Kieran’s Our City, Our Town Article,

Cork Independent,  2 June 2016

Remembering 1916, Matters of Time

 

    The matter of time was an issue for the citizens of Cork in early summer 1916. Starting on 30 April Germany and its World War I ally Austria-Hungary were the first to use a Daylight Saving Scheme as a way to conserve coal during wartime. Britain, most of its allies, and many European neutrals soon followed suit to provide more time for agricultural activities in the evenings. Russia and a few other countries waited until the subsequent year and the United States of America implemented it in 1918.

   Irish society operated on 25 minutes and 22 seconds behind Greenwich Mean Time. On 20 May 1916, Cork citizens woke up to find the new British Daylight Saving Scheme in full operation. All official clocks, at post offices and elsewhere were duly put forward as required by the new Act. All other clocks showing time to the public on the streets of Cork were similarly advanced during the night.

   Irish newspapers such as the Cork Examiner and Irish Times detailed in editorials on 21 May that some of the trains were delayed. While the railway officials did their best to start trains according to the time table, they chose not to leave behind passengers who were seen rushing into the station at the last moment. These little delays, when accumulated over a line of ten or twelve stations, added up to something considerable when the train arrived at its destination.
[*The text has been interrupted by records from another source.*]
Co -1.562 8.718 8.21
Co 4.687 8.718 8.21
Si 0.58 1.562 8.264
Si 6.829 1.562 8.264
Si 3.704 4.687 8.264
Si 9.954 4.687 8.264
Si 0.58 7.812 8.264
Si 6.829 7.812 8.264
Co 5.344 0 9.139
Co 11.594 0 9.139
Si 3.125 0.983 9.084
Si 9.374 0.983 9.084
Co 2.219 3.125 9.139
Co 8.469 3.125 9.139
Si 0 4.107 9.084
Si 6.25 4.107 9.084
Co -0.906 6.25 9.139
Co 5.344 6.25 9.139
Si 3.125 7.232 9.084
Si 9.374 7.232 9.084
Co 6.23 2.185 10.422
Si 10.376 3.108 10.427
Co 9.354 5.309 10.422
Si 1.002 6.233 10.427
Co -0.02 8.434 10.422
Si 4.127 9.358 10.427
Si 0.998 0.027 10.481
Co 0.039 2.206 10.477
Si 4.123 3.151 10.481
Co 3.164 5.331 10.477
Si 7.248 6.276 10.481
Co 6.289 8.456 10.477
Si 4.628 0.476 11.293
Si 10.932 0.651 11.315
Co 8.732 1.56 11.262
Si 7.753 3.6 11.293
Si 1.557 3.776 11.314
Co -0.642 4.684 11.262
Si -1.622 6.725 11.292
Si 4.682 6.901 11.315
Co 2.482 7.81 11.262
Co 2.491 1.643 11.43
Co 5.617 4.768 11.429
Co 8.741 7.893 11.43
Co 4.721 2.296 12.538
Co 7.846 5.42 12.538
Co -1.529 8.544 12.537
Si 6.803 1.35 12.619
Co 11.023 2.504 12.58
Si 9.928 4.475 12.619
Co 1.649 5.628 12.58
Si 0.554 7.599 12.619
Co 4.774 8.753 12.58
Si 0.627 1.853 12.689
Si 3.753 4.975 12.69
Si 6.877 8.101 12.69
N 0.621 0.422 13.661
Si 3.181 1.232 13.722
Co 8.019 2.913 13.723
N 3.745 3.546 13.663
Si 6.306 4.358 13.723
Co -1.355 6.038 13.722
N 6.871 6.672 13.663
Si 9.43 7.482 13.72
Co 1.769 9.162 13.723
Co 11.325 0.123 13.819
N 6.123 2.596 13.848
Co 1.95 3.248 13.82
N 9.249 5.72 13.847
Co 5.075 6.372 13.819
N -0.127 8.844 13.847
N -0.015 3.055 14.003
N 9.846 3.095 14.001
N 0.473 6.219 14.001
N 3.11 6.178 14.002
N 3.597 9.345 14.001
N 6.234 9.304 14.003
H 0.96 0.449 14.627
H 4.085 3.573 14.629
H 7.211 6.699 14.629
H 7.146 0.59 14.78
Si 9.6 1.502 14.844
H 5.917 2.215 14.78
H -0.344 2.398 14.798
H 10.27 3.715 14.779
Si 0.226 4.627 14.844
H 9.042 5.34 14.78
H 2.783 5.522 14.798
H 0.898 6.838 14.779
Si 3.351 7.752 14.842
H -0.333 8.463 14.779
H 5.905 8.648 14.798
N 2.693 1.909 15.197
N 5.818 5.035 15.197
N 8.945 8.159 15.196
N 11.146 1.255 15.486
N 8.068 1.877 15.472
N 1.77 4.379 15.487
N -1.306 5.003 15.472
N 4.894 7.504 15.487
N 1.818 8.125 15.47
H 2.038 1.401 15.802
H 5.164 4.527 15.803
H 8.293 7.65 15.802
H 11.345 0.605 16.25
H 7.972 2.526 16.26
H 1.966 3.729 16.251
H -1.402 5.652 16.26
H 5.09 6.854 16.251
H 1.72 8.772 16.259

A slab (Co48H21N21Si48), relaxed in rev-vdW-DF2 with the first 48 atoms held:
138
Lattice="12.4992 0 0 -3.1248 9.3744 0 0 0 25" pbc="T T F"
Co 0 2.219 6
Co 6.25 2.219 6
Co 3.125 5.344 6
Co 9.374 5.344 6
Co 0 8.469 6
Co 6.25 8.469 6
Si 0.983 0 6.055
Si 7.232 0 6.055
Si 4.107 3.125 6.055
Si 10.357 3.125 6.055
Si 0.983 6.25 6.055
Si 7.232 6.25 6.055
Si 4.687 0.58 6.874
Si 10.937 0.58 6.874
Co 2.468 1.562 6.929
Co 8.718 1.562 6.929
Si 1.562 3.704 6.874
Si 7.812 3.704 6.874
Co -0.657 4.687 6.929
Co 5.593 4.687 6.929
Si -1.562 6.829 6.874
Si 4.687 6.829 6.874
Co 2.468 7.812 6.929
Co 8.718 7.812 6.929
Co 4.687 2.468 8.21
Co 10.937 2.468 8.21
Co 1.562 5.593 8.21
Co 7.812 5.593 8.21
Co -1.562 8.718 8.21
Co 4.687 8.718 8.21
Si 0.58 1.562 8.264
Si 6.829 1.562 8.264
Si 3.704 4.687 8.264
Si 9.954 4.687 8.264
Si 0.58 7.812 8.264
Si 6.829 7.812 8.264
Co 5.344 0 9.139
Co 11.594 0 9.139
Si 3.125 0.983 9.084
Si 9.374 0.983 9.084
Co 2.219 3.125 9.139
Co 8.469 3.125 9.139
Si 0 4.107 9.084
Si 6.25 4.107 9.084
Co -0.906 6.25 9.139
Co 5.344 6.25 9.139
Si 3.125 7.232 9.084
Si 9.374 7.232 9.084
Co 6.245 2.177 10.4
Si 10.394 3.089 10.412
Si 4.136 3.165 10.447
Co 9.383 5.332 10.407
Si 7.249 6.301 10.45
Co 6.292 8.474 10.419
Si 4.135 9.357 10.431
Co 0.044 2.185 10.467
Co 3.165 5.372 10.46
Si 0.989 6.268 10.456
Co -0.073 8.42 10.524
Si -2.148 9.347 10.557
Si 4.613 0.509 11.281
Co 2.521 1.644 11.347
Co 8.733 1.571 11.26
Si 7.751 3.635 11.251
Si 1.564 3.744 11.276
Co -0.672 4.689 11.322
Co 5.604 4.75 11.343
Si -1.612 6.759 11.309
Si 4.718 6.905 11.31
Co 2.465 7.872 11.345
Si 10.881 0.58 11.359
Co 8.69 7.855 11.583
Co 4.767 2.318 12.485
Co 11.092 2.477 12.536
Co 7.798 5.467 12.462
Co 1.646 5.585 12.512
Si 6.835 1.383 12.606
Si 9.865 4.39 12.584
Co 4.848 8.767 12.569
Si 0.691 1.738 12.659
Si 3.799 4.968 12.659
Si 0.67 7.645 12.83
Co -1.542 8.345 12.927
Si 6.852 7.699 12.979
Co 1.98 3.222 13.645
Co 11.199 0.172 13.711
N 0.548 0.38 13.731
Co 8.089 2.942 13.655
N 3.803 3.525 13.656
Co -1.304 5.95 13.719
Co 5.292 6.378 13.709
N 6.182 2.692 13.765
Si 6.436 4.433 13.77
Si 9.142 7.268 13.788
N 9.269 0.146 13.883
N 0.047 3.014 13.898
N 9.216 5.541 13.851
N 3.132 6.1 13.928
N 0.52 6.215 13.929
Co 1.771 9.308 13.921
N 6.766 0.095 13.986
Si 3.253 1.527 14.02
N 9.935 3.047 13.965
N -0.108 9.107 13.984
Si 3.511 7.742 14.525
H 4.168 3.639 14.612
N 7.778 7.801 14.599
H 0.864 0.565 14.692
H 5.831 2.295 14.682
H -0.229 2.409 14.72
H 10.403 3.692 14.724
Si 0.38 4.628 14.724
N -1.891 7.452 14.658
H 5.854 8.859 14.684
H 7.188 0.668 14.785
H 9.031 5.134 14.776
H 2.859 5.494 14.76
Si 9.594 1.571 14.889
H -0.234 8.736 14.932
N 6.016 5.161 15.218
N 4.419 1.421 15.309
N 4.993 7.554 15.32
N 1.862 4.172 15.431
N -1.177 4.841 15.398
N 11.123 1.139 15.491
N 8.088 2.041 15.496
H 7.357 7.638 15.515
H -1.634 7.89 15.549
N 2.083 8.051 15.534
H 1.436 7.263 15.645
H 5.295 4.756 15.826
H 5.112 6.93 16.12
H 11.196 0.448 16.244
H 4.126 0.962 16.18
H 1.863 3.525 16.224
H -1.327 5.48 16.186
H 7.952 2.712 16.257
H 2.198 8.603 16.386

A slab (Co48H21N21Si48), relaxed in rev-vdW-DF2 with the first 48 atoms held:
138
Lattice="12.4992 0 0 -3.1248 9.3744 0 0 0 25" pbc="T T F"
Co 0 2.219 6
Co 6.25 2.219 6
Co 3.125 5.344 6
Co 9.374 5.344 6
Co 0 8.469 6
Co 6.25 8.469 6
Si 0.983 0 6.055
Si 7.232 0 6.055
Si 4.107 3.125 6.055
Si 10.357 3.125 6.055
Si 0.983 6.25 6.055
Si 7.232 6.25 6.055
Si 4.687 0.58 6.874
Si 10.937 0.58 6.874
Co 2.468 1.562 6.929
Co 8.718 1.562 6.929
Si 1.562 3.704 6.874
Si 7.812 3.704 6.874
Co -0.657 4.687 6.929
Co 5.593 4.687 6.929
Si -1.562 6.829 6.874
Si 4.687 6.829 6.874
Co 2.468 7.812 6.929
Co 8.718 7.812 6.929
Co 4.687 2.468 8.21
Co 10.937 2.468 8.21
Co 1.562 5.593 8.21
Co 7.812 5.593 8.21
Co -1.562 8.718 8.21
Co 4.687 8.718 8.21
Si 0.58 1.562 8.264
Si 6.829 1.562 8.264
Si 3.704 4.687 8.264
Si 9.954 4.687 8.264
Si 0.58 7.812 8.264
Si 6.829 7.812 8.264
Co 5.344 0 9.139
Co 11.594 0 9.139
Si 3.125 0.983 9.084
Si 9.374 0.983 9.084
Co 2.219 3.125 9.139
Co 8.469 3.125 9.139
Si 0 4.107 9.084
Si 6.25 4.107 9.084
Co -0.906 6.25 9.139
Co 5.344 6.25 9.139
Si 3.125 7.232 9.084
Si 9.374 7.232 9.084
Co 6.231 2.178 10.407
Si 10.397 3.079 10.423
Co 9.372 5.314 10.41
Si 0.991 6.216 10.435
Co -0.091 8.453 10.449
Co 6.313 8.474 10.409
Si 4.153 9.358 10.414
Co 0.06 2.191 10.503
Si 4.122 3.184 10.465
Co 3.136 5.347 10.503
Si 7.247 6.283 10.464
Si -2.173 9.35 10.575
Co 2.538 7.826 11.23
Si 4.644 0.517 11.258
Co 8.729 1.565 11.257
Si 7.737 3.622 11.261
Co -0.667 4.674 11.336
Si -1.627 6.715 11.294
Si 4.735 6.913 11.306
Si 10.882 0.573 11.376
Co 2.508 1.668 11.425
Si 1.554 3.784 11.361
Co 5.593 4.762 11.364
Co 8.671 7.83 11.59
Co 4.747 2.373 12.507
Co 7.801 5.43 12.49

    In the city churches, Roman Catholic masses were celebrated according to the official time. An exception was, however, made at St Finbarr’s West at the Lough, on account of the number of country residents belonging to the parish, some of whom might have missed Mass if the new time was adopted. The following Sunday the masses were celebrated according to the official clock time. The licensed trade was affected by having to close an hour earlier in the evening than usual, but as against this, opened an hour earlier.

     As the summer passed, the end of September 1916 meant that Great Britain had to revert to the normal time. Ireland decided, however, not to revert to the ‘old time’, but to try another change – that of adopting Greenwich Mean Time. The legislation to change this was argued for by principally the Irish port authorities and Chambers of Commerce and Shipping. It meant that for the immediate future at all events there would be no difference between English time and Irish time. Ireland made up the 25 minutes in time by simply putting back her public clocks, and her citizens their watches, not by 60 minutes but by 35 minutes on the night of 30 September 1916.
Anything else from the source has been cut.